Which lines of the entries below contain the string "harmonic"? Copy each one.

....

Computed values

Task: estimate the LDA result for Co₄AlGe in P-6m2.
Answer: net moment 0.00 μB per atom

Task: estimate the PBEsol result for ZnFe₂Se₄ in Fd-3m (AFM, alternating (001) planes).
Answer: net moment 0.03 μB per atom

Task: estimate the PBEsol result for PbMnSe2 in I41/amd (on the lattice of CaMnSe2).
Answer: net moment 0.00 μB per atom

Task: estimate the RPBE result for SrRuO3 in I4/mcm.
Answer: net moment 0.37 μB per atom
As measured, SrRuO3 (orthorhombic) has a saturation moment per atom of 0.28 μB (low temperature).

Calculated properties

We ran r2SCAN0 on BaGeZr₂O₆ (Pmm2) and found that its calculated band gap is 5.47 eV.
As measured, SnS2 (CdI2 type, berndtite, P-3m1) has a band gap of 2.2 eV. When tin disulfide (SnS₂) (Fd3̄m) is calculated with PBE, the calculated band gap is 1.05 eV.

....

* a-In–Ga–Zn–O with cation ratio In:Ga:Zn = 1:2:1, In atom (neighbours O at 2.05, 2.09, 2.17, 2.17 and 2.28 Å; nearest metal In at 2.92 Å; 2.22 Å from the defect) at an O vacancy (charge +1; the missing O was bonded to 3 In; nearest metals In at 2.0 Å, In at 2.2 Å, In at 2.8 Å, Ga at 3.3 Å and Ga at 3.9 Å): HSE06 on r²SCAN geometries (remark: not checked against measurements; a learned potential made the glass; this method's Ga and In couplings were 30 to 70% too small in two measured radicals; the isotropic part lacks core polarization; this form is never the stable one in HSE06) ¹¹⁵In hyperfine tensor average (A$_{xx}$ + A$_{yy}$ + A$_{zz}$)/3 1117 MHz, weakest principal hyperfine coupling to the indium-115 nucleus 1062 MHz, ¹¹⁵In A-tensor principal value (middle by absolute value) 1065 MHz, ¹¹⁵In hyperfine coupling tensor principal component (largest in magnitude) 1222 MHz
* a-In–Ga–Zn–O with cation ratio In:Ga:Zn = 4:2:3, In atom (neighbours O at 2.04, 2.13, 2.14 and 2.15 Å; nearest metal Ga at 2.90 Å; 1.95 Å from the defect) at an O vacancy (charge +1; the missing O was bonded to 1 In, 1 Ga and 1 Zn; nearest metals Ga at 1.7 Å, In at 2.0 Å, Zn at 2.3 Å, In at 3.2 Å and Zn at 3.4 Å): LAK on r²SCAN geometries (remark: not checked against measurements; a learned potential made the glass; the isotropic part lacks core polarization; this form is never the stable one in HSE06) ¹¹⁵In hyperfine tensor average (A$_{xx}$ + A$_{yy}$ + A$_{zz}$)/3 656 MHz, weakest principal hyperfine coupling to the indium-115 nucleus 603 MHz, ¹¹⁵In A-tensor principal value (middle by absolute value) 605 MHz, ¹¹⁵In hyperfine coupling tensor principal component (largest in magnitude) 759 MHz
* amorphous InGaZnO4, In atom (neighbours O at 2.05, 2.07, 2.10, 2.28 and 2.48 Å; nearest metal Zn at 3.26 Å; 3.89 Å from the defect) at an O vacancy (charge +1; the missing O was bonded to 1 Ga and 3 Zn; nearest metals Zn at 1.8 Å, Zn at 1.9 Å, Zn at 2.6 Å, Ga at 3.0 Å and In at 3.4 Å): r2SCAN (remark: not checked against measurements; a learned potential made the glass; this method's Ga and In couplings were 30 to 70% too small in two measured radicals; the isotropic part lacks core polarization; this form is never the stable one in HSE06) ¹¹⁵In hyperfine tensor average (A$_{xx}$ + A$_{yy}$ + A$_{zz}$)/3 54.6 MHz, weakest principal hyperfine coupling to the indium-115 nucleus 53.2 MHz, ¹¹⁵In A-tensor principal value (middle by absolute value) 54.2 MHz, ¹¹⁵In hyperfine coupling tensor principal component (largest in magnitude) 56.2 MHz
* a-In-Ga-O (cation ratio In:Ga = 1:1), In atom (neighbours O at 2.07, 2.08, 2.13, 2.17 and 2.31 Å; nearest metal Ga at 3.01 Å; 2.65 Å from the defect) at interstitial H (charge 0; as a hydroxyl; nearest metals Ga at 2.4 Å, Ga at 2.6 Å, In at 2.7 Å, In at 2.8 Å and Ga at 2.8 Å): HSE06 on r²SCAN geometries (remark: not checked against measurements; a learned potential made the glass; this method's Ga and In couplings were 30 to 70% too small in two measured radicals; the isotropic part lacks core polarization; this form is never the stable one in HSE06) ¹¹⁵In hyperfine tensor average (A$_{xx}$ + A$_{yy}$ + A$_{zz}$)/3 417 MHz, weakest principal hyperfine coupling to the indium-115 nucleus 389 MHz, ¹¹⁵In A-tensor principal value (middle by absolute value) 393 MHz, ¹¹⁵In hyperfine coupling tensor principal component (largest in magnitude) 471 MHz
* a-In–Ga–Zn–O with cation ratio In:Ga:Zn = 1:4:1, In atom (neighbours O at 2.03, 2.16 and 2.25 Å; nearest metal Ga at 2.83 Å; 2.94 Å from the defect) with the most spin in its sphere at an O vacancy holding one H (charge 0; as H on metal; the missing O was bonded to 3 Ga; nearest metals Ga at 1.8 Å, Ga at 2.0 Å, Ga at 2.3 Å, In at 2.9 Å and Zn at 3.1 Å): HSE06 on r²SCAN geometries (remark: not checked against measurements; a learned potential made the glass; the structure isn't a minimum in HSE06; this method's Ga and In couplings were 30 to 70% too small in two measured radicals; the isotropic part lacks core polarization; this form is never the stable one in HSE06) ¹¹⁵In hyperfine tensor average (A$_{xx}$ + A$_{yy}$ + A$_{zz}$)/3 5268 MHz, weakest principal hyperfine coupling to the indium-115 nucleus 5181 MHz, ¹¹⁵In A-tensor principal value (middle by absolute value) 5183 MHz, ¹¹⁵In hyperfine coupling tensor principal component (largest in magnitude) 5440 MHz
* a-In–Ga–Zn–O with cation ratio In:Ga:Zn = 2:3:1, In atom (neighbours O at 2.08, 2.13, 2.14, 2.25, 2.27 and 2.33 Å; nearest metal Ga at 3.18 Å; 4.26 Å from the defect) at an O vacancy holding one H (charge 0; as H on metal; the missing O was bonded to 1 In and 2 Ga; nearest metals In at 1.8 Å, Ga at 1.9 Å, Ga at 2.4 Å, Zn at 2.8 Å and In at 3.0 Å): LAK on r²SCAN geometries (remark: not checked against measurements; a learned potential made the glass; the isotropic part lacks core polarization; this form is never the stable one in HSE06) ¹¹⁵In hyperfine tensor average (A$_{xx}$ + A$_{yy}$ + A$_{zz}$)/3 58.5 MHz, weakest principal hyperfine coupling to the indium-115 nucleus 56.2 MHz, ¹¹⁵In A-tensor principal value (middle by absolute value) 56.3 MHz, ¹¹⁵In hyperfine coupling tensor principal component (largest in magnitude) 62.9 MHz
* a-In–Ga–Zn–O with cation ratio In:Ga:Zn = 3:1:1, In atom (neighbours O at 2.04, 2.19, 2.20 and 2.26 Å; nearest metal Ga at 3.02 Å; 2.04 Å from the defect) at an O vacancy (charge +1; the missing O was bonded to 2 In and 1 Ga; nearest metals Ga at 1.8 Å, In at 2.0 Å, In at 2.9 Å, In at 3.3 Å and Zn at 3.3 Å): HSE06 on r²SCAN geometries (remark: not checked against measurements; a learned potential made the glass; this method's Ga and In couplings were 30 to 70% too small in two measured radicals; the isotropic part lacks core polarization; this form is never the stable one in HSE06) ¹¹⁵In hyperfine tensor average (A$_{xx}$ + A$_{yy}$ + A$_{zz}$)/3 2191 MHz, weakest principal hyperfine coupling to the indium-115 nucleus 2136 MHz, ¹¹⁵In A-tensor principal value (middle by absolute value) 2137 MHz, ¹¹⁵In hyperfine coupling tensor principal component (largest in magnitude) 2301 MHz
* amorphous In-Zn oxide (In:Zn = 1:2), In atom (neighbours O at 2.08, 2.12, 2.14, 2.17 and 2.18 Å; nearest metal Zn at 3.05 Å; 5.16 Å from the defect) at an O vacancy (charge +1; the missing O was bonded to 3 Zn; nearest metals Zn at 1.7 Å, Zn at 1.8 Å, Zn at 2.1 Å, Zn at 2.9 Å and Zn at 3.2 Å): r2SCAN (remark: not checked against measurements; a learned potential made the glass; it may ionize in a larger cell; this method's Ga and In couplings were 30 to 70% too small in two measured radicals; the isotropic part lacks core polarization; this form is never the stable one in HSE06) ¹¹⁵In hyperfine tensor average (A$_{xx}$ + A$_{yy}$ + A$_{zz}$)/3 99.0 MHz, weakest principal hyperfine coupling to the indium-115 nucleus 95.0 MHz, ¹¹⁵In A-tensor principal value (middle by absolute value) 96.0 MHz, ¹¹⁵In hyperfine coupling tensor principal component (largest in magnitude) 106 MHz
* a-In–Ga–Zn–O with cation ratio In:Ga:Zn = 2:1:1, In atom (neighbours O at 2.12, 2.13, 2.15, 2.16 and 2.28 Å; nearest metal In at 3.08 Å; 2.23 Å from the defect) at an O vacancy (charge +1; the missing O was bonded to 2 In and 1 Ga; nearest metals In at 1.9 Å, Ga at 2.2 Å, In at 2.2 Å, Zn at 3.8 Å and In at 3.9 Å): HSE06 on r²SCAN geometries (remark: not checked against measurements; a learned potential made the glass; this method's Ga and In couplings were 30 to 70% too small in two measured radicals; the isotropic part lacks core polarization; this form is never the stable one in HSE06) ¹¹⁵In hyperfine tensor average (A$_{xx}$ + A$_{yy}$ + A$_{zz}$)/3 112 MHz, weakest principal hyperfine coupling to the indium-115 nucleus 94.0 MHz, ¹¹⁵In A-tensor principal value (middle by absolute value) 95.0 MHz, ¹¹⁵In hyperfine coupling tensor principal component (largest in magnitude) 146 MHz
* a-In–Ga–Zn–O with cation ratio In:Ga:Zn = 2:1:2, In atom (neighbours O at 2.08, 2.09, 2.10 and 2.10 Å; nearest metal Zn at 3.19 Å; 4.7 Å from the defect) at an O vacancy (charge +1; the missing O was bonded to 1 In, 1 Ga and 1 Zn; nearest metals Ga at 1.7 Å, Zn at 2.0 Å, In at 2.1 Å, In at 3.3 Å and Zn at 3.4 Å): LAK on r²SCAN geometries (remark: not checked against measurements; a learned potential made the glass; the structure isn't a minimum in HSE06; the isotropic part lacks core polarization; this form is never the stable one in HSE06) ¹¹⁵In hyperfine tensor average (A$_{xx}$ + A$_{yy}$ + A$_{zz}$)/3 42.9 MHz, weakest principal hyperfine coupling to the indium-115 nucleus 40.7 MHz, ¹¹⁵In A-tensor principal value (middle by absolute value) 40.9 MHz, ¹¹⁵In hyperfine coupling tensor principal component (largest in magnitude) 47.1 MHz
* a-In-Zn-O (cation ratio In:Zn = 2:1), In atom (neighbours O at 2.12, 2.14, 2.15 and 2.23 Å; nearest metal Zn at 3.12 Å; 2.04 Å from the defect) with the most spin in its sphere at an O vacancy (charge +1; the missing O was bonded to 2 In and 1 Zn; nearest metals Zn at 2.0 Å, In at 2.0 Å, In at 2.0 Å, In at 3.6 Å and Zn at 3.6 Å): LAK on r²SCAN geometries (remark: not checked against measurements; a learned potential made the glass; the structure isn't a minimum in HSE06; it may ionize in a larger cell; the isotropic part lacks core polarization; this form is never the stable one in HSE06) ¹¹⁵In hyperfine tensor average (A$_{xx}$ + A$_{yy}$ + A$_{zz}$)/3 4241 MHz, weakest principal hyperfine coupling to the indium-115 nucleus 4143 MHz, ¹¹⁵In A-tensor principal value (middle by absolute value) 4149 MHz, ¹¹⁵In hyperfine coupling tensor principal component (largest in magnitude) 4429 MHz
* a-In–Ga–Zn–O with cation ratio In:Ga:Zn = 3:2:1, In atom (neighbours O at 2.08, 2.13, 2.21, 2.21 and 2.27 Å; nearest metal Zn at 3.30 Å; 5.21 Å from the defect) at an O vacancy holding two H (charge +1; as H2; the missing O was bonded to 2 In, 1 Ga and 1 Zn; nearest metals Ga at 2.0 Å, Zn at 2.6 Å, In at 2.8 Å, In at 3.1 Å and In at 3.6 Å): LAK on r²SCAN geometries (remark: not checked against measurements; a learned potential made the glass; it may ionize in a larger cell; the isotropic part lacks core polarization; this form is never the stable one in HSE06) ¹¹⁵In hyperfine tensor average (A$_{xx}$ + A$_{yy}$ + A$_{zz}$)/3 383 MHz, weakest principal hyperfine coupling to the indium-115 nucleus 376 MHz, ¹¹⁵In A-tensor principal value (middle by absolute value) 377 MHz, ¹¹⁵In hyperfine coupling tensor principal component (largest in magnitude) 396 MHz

....

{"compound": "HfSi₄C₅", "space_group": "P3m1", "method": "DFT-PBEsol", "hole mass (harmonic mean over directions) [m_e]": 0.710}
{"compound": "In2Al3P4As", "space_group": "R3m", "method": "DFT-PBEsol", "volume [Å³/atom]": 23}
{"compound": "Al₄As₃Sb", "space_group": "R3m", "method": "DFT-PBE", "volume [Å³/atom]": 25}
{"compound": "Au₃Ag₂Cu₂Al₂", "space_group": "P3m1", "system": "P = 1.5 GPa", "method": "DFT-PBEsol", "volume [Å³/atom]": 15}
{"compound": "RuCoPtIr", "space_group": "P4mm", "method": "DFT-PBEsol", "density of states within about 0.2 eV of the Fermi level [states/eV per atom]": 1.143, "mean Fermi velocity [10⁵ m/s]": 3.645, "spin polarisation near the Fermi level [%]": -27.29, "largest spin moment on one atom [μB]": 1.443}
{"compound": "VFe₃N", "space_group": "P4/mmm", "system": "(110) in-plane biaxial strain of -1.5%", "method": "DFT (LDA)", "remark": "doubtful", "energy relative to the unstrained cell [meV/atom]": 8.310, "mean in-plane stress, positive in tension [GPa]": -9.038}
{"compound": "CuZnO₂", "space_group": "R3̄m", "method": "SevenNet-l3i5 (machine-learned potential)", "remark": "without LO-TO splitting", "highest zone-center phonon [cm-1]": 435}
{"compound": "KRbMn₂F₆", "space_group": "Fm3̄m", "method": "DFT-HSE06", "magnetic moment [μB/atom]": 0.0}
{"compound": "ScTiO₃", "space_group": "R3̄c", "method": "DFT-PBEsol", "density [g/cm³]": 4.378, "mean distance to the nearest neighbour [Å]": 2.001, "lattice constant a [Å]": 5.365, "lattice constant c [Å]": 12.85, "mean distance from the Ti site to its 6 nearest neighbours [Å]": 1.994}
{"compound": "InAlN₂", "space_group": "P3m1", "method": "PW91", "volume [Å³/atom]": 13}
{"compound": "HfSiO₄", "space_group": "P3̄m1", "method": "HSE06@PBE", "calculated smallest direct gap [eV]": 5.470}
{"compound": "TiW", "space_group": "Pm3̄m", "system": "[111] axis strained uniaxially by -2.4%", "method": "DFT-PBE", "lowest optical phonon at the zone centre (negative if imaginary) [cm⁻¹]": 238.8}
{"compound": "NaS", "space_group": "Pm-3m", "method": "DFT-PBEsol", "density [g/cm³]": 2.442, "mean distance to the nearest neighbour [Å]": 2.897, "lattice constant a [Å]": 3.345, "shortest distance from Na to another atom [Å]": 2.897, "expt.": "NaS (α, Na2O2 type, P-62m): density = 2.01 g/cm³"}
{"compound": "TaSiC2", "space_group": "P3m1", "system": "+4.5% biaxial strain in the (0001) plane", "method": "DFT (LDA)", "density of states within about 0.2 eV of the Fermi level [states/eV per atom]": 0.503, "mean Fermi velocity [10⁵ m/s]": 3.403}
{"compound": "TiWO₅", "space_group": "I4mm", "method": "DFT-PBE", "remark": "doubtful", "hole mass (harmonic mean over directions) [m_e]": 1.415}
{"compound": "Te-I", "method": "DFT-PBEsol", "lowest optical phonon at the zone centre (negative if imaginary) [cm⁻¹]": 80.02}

....

THE COMPLETED TASK:
{"compound": "HfSi₄C₅", "space_group": "P3m1", "method": "DFT-PBEsol", "hole mass (harmonic mean over directions) [m_e]": 0.710}
{"compound": "TiWO₅", "space_group": "I4mm", "method": "DFT-PBE", "remark": "doubtful", "hole mass (harmonic mean over directions) [m_e]": 1.415}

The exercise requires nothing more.